[pmwiki-users] Setting and getting cookies in PmWiki
Joachim Durchholz
jo at durchholz.org
Thu Mar 23 03:35:06 CST 2006
Bellave Jayaram schrieb:
> Thanks for the offer Jo but I have a limited budget and am more interested
> in the research.
No problem with that.
> In my case, all I need to store is a list of strings (which are anchors in
> PmWiki pages)
Say
$_SESSION ['recipe_name_goes_here'] = list_of_strings;
(Check that this is done between session_start() and
session_write_close() - I'm not 100% sure when exactly PmWiki does that,
but IIRC config.php is inside that time frame.)
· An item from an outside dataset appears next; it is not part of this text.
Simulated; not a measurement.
{"material": "WTe₂ on WSTe", "family": "stacked monolayers of transition-metal dichalcogenides", "design": {"first": "WSTe", "second": "WTe2"}, "what": "The band offsets of one monolayer on another. The barrier for an electron is the second sheet's conduction edge less the first's, and for a hole the first's valence edge less the second's. Where a sheet's two faces are of different elements, the one named last faces the other sheet. A polar sheet's free structure may be given either way up. No sheet's stability was tested. Structures are Cartesian, in Å.", "method": "Each free sheet is relaxed in r²SCAN+rVV10 within its structure type, after a rough relaxation in PBEsol. Its band edges against the vacuum are HSE06's, with r²SCAN's shift by spin–orbit coupling. A slightly strained common cell, relaxed in r²SCAN+rVV10, adds the dipole that joining makes. It stands for a twisted or incommensurate stack, on which the spacing and binding depend. The sheets' mixing of states and screening of each other are left out, as are excitons, and an alloy is one ordered cell. All is in VASP, without spin polarisation.", "check_against_measurements": {"summary": "Five measured barriers for electrons, all between dichalcogenides of Mo, W or Pt, were missed by 0.07 eV on average, and the difference between two that share a sheet by 0.13 eV, against 0.29 for predicting no change. Three are differences of excitons' energies that neglect their binding, so are probably too small (Baranowski 2017, Catanzaro 2023, Zhao 2024), one is converted from a valence offset (Li 2021, with Goryca 2019's gaps), and the only one from tunnelling spectra was missed by 0.26 eV (Zhang 2025). No polar sheet, no sheet of Zr, Hf or Pd, and no gap or binding energy was checked.", "properties": {"barrier for electrons": {"bar": "missed, with only five measured junctions and four independent changes, where it asks for six of each (their error in a change was 0.13 eV, against 0.29 for predicting none)", "least_change_taken_as_resolved": "0.3 eV"}}, "failed": {"barrier for holes": "an error in a change of 1.12 eV, against a bar of 0.35 and 1.07 for predicting no change, mostly through three doubtful measurements among nine"}}, "warnings": ["This is the prismatic form of WTe₂. The monolayer that is grown has the distorted 1T′ structure instead, with a far smaller gap (Tang et al., arXiv:1703.03151)."], "caution": "Some of these results are doubtful; see the notes after them.", "first": {"name": "WSTe", "formula": "WTeS", "structure_type": "trigonal prisms, like MoS₂", "edges_against_the_facing_vacuum_eV": {"r2SCAN": {"valence": -4.419, "conduction": -3.064}, "HSE06": {"valence": -4.64, "conduction": -2.903}, "HSE06_with_spin_orbit_shift": {"valence": -4.597, "conduction": -2.948}}, "edges_in_this_cell's_zone": ["0.06 Å⁻¹ from Γ", "K"], "gap_eV": 1.649, "least_direct_gap_eV": 1.746, "vacuum_rise_from_far_to_facing_side_eV": -1.481, "before_relaxing": {"symbols": ["S", "W", "Te"], "cell": [[3.1702, 0.0, 0.0], [-1.5851, 2.745474, 0.0], [0.0, 0.0, 17.635568]], "positions": [[0.0, 1.830316, 7.0], [0.0, 0.0, 8.583144], [0.0, 1.830316, 10.635568]]}, "relaxed": {"symbols": ["S", "W", "Te"], "cell": [[3.349885, 0.0, 0.0], [-1.674943, 2.901086, 0.0], [0.0, 0.0, 17.371237]], "positions": [[-0.0, 1.934057, 7.0], [-0.0, 0.0, 8.476005], [-0.0, 1.934057, 10.371237]]}}, "second": {"name": "WTe2", "formula": "WTe2", "structure_type": "trigonal prisms, like MoS₂", "edges_against_the_facing_vacuum_eV": {"r2SCAN": {"valence": -4.834, "conduction": -3.668}, "HSE06": {"valence": -4.999, "conduction": -3.532}, "HSE06_with_spin_orbit_shift": {"valence": -4.718, "conduction": -3.578}}, "edges_in_this_cell's_zone": ["K", "K"], "gap_eV": 1.139, "least_direct_gap_eV": 1.139, "vacuum_rise_from_far_to_facing_side_eV": -0.0, "before_relaxing": {"symbols": ["Te", "W", "Te"], "cell": [[3.6025, 0.0, 0.0], [-1.80125, 3.119857, 0.0], [0.0, 0.0, 17.598054]], "positions": [[-0.0, 2.079904, 7.0], [0.0, 0.0, 8.799027], [-0.0, 2.079904, 10.598054]]}, "relaxed": {"symbols": ["Te", "W", "Te"], "cell": [[3.541878, 0.0, 0.0], [-1.770939, 3.067357, 0.0], [0.0, 0.0, 17.598324]], "positions": [[-0.0, 2.044904, 7.0], [-0.0, 0.0, 8.799162], [-0.0, 2.044904, 10.598324]]}}, "alignment": "type II, with electrons in WTe₂ and holes in WSTe, 1.06 eV apart", "barriers_from_first_into_second_eV": {"electron": -0.585, "hole": 0.075}, "stack": {"principal_strains": [[0.0079, 0.0079], [-0.0078, -0.0078]], "spacing_A": 3.94, "rigid_binding_meV_per_A2": 17.76, "rise_of_second_sheet_by_the_dipole_eV": 0.046, "before_relaxing": {"symbols": ["S", "W", "Te", "S", "W", "Te", "S", "W", "Te", "S", "W", "Te", "S", "W", "Te", "S", "W", "Te", "S", "W", "Te", "S", "W", "Te", "S", "W", "Te", "S", "W", "Te", "S", "W", "Te", "S", "W", "Te", "S", "W", "Te", "Te", "W", "Te", "Te", "W", "Te", "Te", "W", "Te", "Te", "W", "Te", "Te", "W", "Te", "Te", "W", "Te", "Te", "W", "Te", "Te", "W", "Te", "Te", "W", "Te", "Te", "W", "Te", "Te", "W", "Te", "Te", "W", "Te"], "cell": [[12.174181, 0.0, 0.0], [-6.087092, 10.543149, 0.0], [0.0, 0.0, 24.551561]], "positions": [[-1.404715, 8.380452, 7.0], [-2.809428, 9.732138, 8.476005], [-1.404715, 8.380452, 10.371237], [1.872949, 7.569441, 7.0], [0.468236, 8.921126, 8.476005], [1.872949, 7.569441, 10.371237], [5.150613, 6.758429, 7.0], [3.7459, 8.110115, 8.476005], [5.150613, 6.758429, 10.371237], [8.428277, 5.947418, 7.0], [7.023564, 7.299103, 8.476005], [8.428277, 5.947418, 10.371237], [-0.468239, 5.136406, 7.0], [-1.872952, 6.488092, 8.476005], [-0.468239, 5.136406, 10.371237], [2.809425, 4.325395, 7.0], [1.404712, 5.67708, 8.476005], [2.809425, 4.325395, 10.371237], [6.087089, 3.514383, 7.0], [4.682376, 4.866069, 8.476005], [6.087089, 3.514383, 10.371237], [9.364753, 2.703372, 7.0], [7.96004, 4.055057, 8.476005], [9.364753, 2.703372, 10.371237], [0.468237, 1.89236, 7.0], [-0.936476, 3.244046, 8.476005], [0.468237, 1.89236, 10.371237], [3.745901, 1.081349, 7.0], [2.341188, 2.433034, 8.476005], [3.745901, 1.081349, 10.371237], [7.023565, 0.270337, 7.0], [5.618852, 1.622023, 8.476005], [7.023565, 0.270337, 10.371237], [4.214137, 10.002475, 7.0], [8.896516, 0.811011, 8.476005], [4.214137, 10.002475, 10.371237], [-4.682379, 9.191464, 7.0], [0.0, 0.0, 8.476005], [-4.682379, 9.191464, 10.371237], [4.368059, 7.198767, 17.551561], [3.353544, 8.955958, 15.752399], [4.368059, 7.198767, 13.953237], [7.411604, 5.441575, 17.551561], [6.397089, 7.198766, 15.752399], [7.411604, 5.441575, 13.953237], [-1.719032, 7.198767, 17.551561], [-2.733547, 8.955958, 15.752399], [-1.719032, 7.198767, 13.953237], [1.324514, 5.441575, 17.551561], [0.309999, 7.198766, 15.752399], [1.324514, 5.441575, 13.953237], [4.368059, 3.684384, 17.551561], [3.353544, 5.441575, 15.752399], [4.368059, 3.684384, 13.953237], [7.411605, 1.927192, 17.551561], [6.39709, 3.684383, 15.752399], [7.411605, 1.927192, 13.953237], [10.45515, 0.170001, 17.551561], [9.440635, 1.927192, 15.752399], [10.45515, 0.170001, 13.953237], [-1.719031, 3.684384, 17.551561], [-2.733546, 5.441575, 15.752399], [-1.719031, 3.684384, 13.953237], [1.324514, 1.927192, 17.551561], [0.309999, 3.684383, 15.752399], [1.324514, 1.927192, 13.953237], [4.36806, 0.170001, 17.551561], [3.353545, 1.927192, 15.752399], [4.36806, 0.170001, 13.953237], [1.324513, 8.955958, 17.551561], [6.39709, 0.17, 15.752399], [1.324513, 8.955958, 13.953237], [-4.762577, 8.955958, 17.551561], [0.31, 0.17, 15.752399], [-4.762577, 8.955958, 13.953237]]}, "relaxed": {"symbols": ["S", "W", "Te", "S", "W", "Te", "S", "W", "Te", "S", "W", "Te", "S", "W", "Te", "S", "W", "Te", "S", "W", "Te", "S", "W", "Te", "S", "W", "Te", "S", "W", "Te", "S", "W", "Te", "S", "W", "Te", "S", "W", "Te", "Te", "W", "Te", "Te", "W", "Te", "Te", "W", "Te", "Te", "W", "Te", "Te", "W", "Te", "Te", "W", "Te", "Te", "W", "Te", "Te", "W", "Te", "Te", "W", "Te", "Te", "W", "Te", "Te", "W", "Te", "Te", "W", "Te"], "cell": [[12.174181, 0.0, 0.0], [-6.087092, 10.543149, 0.0], [0.0, 0.0, 24.915178]], "positions": [[-1.403813, 8.379588, 7.000213], [-2.808886, 9.733476, 8.466398], [-1.403892, 8.383396, 10.354245], [1.871495, 7.569269, 7.000454], [0.468462, 8.921349, 8.468555], [1.873934, 7.567148, 10.355988], [5.150511, 6.758084, 7.000546], [3.745985, 8.108576, 8.466816], [5.154014, 6.756829, 10.351646], [8.429134, 5.947713, 7.000199], [7.024875, 7.298966, 8.466189], [8.43184, 5.949224, 10.35365], [-0.467799, 5.137669, 7.000591], [-1.872299, 6.488659, 8.468055], [-0.468576, 5.137044, 10.35697], [2.808773, 4.325808, 7.000578], [1.404753, 5.676821, 8.468571], [2.808306, 4.325708, 10.356392], [6.087222, 3.514312, 7.001447], [4.682309, 4.865647, 8.468352], [6.088088, 3.514896, 10.357059], [9.364502, 2.703526, 7.000969], [7.960709, 4.05538, 8.468849], [9.363832, 2.701793, 10.355747], [0.468276, 1.892912, 7.00055], [-0.93767, 3.244401, 8.467797], [0.463964, 1.892307, 10.351571], [3.746213, 1.081525, 7.000705], [2.340074, 2.434005, 8.467578], [3.74321, 1.084506, 10.353351], [7.023433, 0.269643, 7.00046], [5.618849, 1.622064, 8.46901], [7.022669, 0.269278, 10.356631], [4.213307, 10.002384, 7.000365], [8.895723, 0.810114, 8.468087], [4.213501, 9.998129, 10.350384], [-4.682066, 9.191105, 7.0], [-0.0008, -3e-06, 8.466416], [-4.681813, 9.193378, 10.347032], [4.367994, 7.198794, 17.914896], [3.352596, 8.956302, 16.104744], [4.364622, 7.200684, 14.29561], [7.411863, 5.441567, 17.914416], [6.39567, 7.198293, 16.105325], [7.408458, 5.439171, 14.294073], [-1.719003, 7.198701, 17.914698], [-2.73284, 8.954293, 16.105044], [-1.720133, 7.195306, 14.292939], [1.324739, 5.441516, 17.914144], [0.309704, 7.199002, 16.103057], [1.324959, 5.442069, 14.29067], [4.367849, 3.684428, 17.914635], [3.353474, 5.441613, 16.103664], [4.368843, 3.684122, 14.291901], [7.411655, 1.927147, 17.914635], [6.396575, 3.68335, 16.104786], [7.411521, 1.928132, 14.291335], [10.455506, 0.169915, 17.91463], [9.440295, 1.928706, 16.104763], [10.455444, 0.173911, 14.297219], [-1.719008, 3.684453, 17.914634], [-2.733366, 5.440963, 16.103933], [-1.718089, 3.68499, 14.292173], [1.324508, 1.927166, 17.914916], [0.310561, 3.684372, 16.103821], [1.328963, 1.927388, 14.29596], [4.368275, 0.169772, 17.914432], [3.354675, 1.927267, 16.10477], [4.370282, 0.167533, 14.294261], [1.32443, 8.955851, 17.914625], [6.398111, 0.170215, 16.104246], [1.323347, 8.958028, 14.292087], [-4.762694, 8.955965, 17.915178], [0.311023, 0.170746, 16.105441], [-4.763081, 8.95435, 14.300328]]}}, "notes_on_the_results": {"warnings": ["One barrier is too near zero for this method to settle the type of alignment."]}, "run_times": ["r²SCAN+rVV10 relaxation of a free sheet in VASP, on 10×10 k-points (3 atoms): 247 s on 16 vCPUs (Intel Xeon).", "r²SCAN and HSE06 bands of a free sheet in VASP, on 18×18 k-points, 2 runs (3 atoms): 364 to 421 s each on 16 vCPUs (AMD EPYC).", "r²SCAN bands of a free sheet with spin–orbit coupling in VASP, on 36×36 k-points, 2 runs (3 atoms): 406 to 452 s each on 16 vCPUs (AMD EPYC, Intel Xeon).", "r²SCAN+rVV10 relaxation of a free sheet in VASP, on 9×9 k-points (3 atoms): 290 s on 16 vCPUs (Intel Xeon).", "r²SCAN+rVV10 search for the stack's spacing in VASP, on 2×2 k-points (75 atoms): 2,288 s on 60 vCPUs (AMD EPYC).", "r²SCAN+rVV10 relaxation of the stack in VASP, on 2×2 k-points (75 atoms): 1,258 s on 60 vCPUs (AMD EPYC).", "r²SCAN+rVV10 energy and dipole of the stack in VASP, on 2×2 k-points (75 atoms): 807 s on 60 vCPUs (AMD EPYC).", "r²SCAN+rVV10 energy and dipole of the stack's lower sheet in VASP, on 2×2 k-points (39 atoms): 252 s on 60 vCPUs (Intel Xeon).", "r²SCAN+rVV10 energy and dipole of the stack's upper sheet in VASP, on 2×2 k-points (36 atoms): 587 s on 60 vCPUs (AMD EPYC)."]}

> and I need to write the code for checkout which does not need
> to pass anything to PayPal or other outside API but to compose content that
> is stored in PmWiki markup.
Use Markup() to have it call a function that generates the HTML you
want. Use Keep() to prevent PmWiki from inadvertently "recognizing"
markup within the HTML you generated.
Alternatively, generate PmWiki markup and don't use keep. This has some
potential pitfalls, but can be just the right thing to do.
The generating function can use $_SESSION ['recipe_name_goes_here'] to
access the data stored on an earlier page.
Caveats:
1) Make sure you're doing something sensible if the $_SESSION entry
wasn't set.
2) Sometimes, there's no good place to clear a $_SESSION entry. Make
sure that your recipe doesn't do something ugly if it hits stale data in
$_SESSION.
3) Don't get carried away over storing stuff in $_SESSION. For each PHP
script that this particular browser will be accessing, $_SESSION will be
loaded from disk at the beginning and stored to disk at the end. This
takes I/O resources, CPU cycles, and RAM. It will be done with every PHP
script that uses sessions, whether it's related to PmWiki or not; and it
will encode and decode all session data, regardless of how much of that
is actually needed. IOW if you have a dozen scripts that each store 10KB
of session data, you're at 120KB session data after the visitor has seen
all of these scripts.
This is nothing to worry about seriously - programmers rarely feel the
temptation to store more than a dozen bytes or so in a session.